Select, from the data, each line where "free" occurs.
↓↓↓
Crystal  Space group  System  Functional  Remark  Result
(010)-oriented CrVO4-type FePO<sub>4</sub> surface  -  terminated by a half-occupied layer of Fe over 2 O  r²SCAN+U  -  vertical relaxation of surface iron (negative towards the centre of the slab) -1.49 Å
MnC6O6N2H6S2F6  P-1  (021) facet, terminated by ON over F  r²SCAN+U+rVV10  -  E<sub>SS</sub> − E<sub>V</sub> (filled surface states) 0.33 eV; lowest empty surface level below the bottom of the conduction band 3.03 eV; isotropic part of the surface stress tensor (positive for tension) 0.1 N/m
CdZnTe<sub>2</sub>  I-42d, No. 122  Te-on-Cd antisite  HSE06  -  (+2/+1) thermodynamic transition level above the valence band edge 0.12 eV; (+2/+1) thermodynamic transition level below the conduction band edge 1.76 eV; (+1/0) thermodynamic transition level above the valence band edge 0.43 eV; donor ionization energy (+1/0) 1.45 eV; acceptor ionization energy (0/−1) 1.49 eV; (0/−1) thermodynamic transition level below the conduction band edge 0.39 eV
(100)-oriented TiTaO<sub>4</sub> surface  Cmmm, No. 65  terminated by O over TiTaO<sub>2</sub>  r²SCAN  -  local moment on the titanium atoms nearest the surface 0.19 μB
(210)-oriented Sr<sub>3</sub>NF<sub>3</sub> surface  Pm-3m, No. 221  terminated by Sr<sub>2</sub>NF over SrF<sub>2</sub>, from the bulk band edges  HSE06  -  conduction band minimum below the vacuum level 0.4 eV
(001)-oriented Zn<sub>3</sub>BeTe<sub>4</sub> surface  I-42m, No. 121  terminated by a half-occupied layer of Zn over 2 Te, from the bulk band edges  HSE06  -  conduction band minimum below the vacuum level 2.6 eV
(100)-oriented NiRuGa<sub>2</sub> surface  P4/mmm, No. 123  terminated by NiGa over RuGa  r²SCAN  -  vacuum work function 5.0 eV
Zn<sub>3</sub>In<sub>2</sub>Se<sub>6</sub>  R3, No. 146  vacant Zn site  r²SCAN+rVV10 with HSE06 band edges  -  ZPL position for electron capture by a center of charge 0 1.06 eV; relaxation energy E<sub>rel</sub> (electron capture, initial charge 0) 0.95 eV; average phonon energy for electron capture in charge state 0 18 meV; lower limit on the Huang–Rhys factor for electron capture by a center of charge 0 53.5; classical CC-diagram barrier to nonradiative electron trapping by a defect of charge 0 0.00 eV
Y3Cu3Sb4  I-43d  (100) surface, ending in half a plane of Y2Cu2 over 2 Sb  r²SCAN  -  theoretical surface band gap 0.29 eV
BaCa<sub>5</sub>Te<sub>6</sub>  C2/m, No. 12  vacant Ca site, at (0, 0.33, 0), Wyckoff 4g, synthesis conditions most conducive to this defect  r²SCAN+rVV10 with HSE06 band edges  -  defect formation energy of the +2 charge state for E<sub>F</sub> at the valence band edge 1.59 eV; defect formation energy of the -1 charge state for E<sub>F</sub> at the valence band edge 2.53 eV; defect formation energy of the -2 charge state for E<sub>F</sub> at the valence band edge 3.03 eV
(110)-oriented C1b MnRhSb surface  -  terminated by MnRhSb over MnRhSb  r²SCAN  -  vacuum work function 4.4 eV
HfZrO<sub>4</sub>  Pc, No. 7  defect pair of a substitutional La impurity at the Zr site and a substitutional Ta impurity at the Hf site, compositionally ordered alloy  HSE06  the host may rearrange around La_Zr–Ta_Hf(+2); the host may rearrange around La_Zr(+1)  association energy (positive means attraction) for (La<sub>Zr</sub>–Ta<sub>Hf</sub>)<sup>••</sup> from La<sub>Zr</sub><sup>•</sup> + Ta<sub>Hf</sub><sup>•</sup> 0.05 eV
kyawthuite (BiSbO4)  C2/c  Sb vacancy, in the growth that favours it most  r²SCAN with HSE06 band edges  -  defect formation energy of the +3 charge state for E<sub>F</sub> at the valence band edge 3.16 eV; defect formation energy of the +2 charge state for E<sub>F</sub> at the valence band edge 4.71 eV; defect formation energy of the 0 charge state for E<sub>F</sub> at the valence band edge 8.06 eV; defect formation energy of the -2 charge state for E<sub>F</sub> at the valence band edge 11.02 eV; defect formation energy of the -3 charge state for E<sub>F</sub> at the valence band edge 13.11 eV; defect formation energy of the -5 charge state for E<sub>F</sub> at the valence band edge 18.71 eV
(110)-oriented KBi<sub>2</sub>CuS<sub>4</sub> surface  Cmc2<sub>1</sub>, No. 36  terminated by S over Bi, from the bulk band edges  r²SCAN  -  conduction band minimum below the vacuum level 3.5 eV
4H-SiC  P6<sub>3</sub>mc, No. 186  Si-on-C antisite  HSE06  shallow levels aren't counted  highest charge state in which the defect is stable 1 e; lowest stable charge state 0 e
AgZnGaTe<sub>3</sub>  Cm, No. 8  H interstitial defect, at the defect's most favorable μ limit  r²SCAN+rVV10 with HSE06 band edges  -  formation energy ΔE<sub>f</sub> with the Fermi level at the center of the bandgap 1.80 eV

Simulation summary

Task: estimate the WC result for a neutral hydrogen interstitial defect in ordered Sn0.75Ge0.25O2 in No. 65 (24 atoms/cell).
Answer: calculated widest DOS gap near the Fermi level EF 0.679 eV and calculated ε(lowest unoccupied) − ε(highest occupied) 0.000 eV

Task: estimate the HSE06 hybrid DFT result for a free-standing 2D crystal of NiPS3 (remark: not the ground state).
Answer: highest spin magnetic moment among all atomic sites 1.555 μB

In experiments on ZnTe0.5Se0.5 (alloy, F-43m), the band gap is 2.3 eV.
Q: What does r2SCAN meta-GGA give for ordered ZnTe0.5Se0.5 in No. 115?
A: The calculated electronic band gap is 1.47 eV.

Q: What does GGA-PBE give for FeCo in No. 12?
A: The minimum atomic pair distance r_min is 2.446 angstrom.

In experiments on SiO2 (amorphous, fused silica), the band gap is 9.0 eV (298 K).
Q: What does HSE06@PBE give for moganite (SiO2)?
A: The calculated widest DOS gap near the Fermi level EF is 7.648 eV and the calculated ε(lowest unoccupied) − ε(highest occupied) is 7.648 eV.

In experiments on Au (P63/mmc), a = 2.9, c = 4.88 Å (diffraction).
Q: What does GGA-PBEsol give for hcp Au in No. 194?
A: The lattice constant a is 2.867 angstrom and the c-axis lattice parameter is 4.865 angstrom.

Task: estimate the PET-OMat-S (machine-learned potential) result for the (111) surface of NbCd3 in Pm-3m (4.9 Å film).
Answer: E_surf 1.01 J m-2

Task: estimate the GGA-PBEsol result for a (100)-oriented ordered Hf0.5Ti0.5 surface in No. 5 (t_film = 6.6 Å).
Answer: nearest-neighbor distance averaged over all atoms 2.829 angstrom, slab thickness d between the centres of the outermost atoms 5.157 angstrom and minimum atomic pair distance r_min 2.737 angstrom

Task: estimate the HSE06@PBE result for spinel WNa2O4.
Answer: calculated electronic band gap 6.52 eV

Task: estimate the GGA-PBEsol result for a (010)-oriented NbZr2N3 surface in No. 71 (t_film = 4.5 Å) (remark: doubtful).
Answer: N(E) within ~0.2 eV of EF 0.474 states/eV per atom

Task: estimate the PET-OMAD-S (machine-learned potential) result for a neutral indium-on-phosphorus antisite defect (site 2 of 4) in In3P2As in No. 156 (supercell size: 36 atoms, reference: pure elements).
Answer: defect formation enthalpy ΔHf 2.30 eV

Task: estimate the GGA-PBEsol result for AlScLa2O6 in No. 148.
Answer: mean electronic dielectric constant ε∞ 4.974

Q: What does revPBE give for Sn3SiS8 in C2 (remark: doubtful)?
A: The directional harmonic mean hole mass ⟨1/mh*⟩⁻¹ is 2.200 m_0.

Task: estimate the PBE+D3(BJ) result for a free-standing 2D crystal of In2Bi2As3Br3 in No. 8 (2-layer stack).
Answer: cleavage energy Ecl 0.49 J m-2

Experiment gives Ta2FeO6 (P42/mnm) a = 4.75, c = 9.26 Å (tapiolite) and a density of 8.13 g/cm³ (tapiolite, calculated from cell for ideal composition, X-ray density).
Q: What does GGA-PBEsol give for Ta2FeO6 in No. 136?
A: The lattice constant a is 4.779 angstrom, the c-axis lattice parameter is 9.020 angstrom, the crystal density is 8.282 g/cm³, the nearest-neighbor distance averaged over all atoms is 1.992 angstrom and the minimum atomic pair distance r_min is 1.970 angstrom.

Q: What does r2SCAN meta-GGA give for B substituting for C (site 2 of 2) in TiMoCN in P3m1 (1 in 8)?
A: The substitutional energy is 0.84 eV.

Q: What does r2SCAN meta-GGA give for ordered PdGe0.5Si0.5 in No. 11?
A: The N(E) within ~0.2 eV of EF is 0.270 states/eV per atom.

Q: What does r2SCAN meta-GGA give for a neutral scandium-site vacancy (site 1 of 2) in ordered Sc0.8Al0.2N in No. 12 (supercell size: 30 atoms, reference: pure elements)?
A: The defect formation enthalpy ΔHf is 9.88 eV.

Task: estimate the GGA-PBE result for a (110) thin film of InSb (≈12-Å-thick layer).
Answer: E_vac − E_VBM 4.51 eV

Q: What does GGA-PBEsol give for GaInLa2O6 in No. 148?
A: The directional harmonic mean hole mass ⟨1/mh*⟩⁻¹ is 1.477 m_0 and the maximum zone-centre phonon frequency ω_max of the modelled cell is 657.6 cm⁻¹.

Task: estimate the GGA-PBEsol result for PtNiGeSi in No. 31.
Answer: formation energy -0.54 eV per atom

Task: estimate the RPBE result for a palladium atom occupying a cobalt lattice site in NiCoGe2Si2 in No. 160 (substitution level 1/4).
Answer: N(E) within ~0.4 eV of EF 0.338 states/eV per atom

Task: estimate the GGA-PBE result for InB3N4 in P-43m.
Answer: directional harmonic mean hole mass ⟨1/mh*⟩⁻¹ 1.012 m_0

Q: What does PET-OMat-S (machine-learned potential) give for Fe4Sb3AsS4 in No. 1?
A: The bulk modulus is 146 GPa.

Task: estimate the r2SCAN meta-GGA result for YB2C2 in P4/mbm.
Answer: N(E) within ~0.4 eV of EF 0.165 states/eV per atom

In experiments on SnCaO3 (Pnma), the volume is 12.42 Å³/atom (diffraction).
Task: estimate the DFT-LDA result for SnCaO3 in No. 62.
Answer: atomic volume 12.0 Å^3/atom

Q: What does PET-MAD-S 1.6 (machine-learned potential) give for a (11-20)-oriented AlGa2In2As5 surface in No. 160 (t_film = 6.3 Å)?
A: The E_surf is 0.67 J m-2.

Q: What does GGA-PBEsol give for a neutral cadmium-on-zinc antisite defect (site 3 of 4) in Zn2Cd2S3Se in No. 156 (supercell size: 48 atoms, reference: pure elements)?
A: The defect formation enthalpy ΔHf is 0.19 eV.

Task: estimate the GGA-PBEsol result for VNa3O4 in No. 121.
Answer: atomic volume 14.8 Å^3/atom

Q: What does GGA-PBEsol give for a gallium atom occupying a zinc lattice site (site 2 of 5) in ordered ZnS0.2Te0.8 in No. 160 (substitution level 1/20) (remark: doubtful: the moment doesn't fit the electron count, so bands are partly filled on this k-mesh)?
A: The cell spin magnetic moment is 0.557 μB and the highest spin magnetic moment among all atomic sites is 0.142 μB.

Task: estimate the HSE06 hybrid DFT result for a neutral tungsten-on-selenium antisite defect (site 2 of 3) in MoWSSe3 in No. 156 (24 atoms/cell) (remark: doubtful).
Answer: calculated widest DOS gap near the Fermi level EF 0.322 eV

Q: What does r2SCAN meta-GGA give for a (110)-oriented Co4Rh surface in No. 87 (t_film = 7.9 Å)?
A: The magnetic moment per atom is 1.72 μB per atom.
↑↑↑
→ **Finished exercise**:
Task: estimate the HSE06 hybrid DFT result for a free-standing 2D crystal of NiPS3 (remark: not the ground state).
Task: estimate the PBE+D3(BJ) result for a free-standing 2D crystal of In2Bi2As3Br3 in No. 8 (2-layer stack).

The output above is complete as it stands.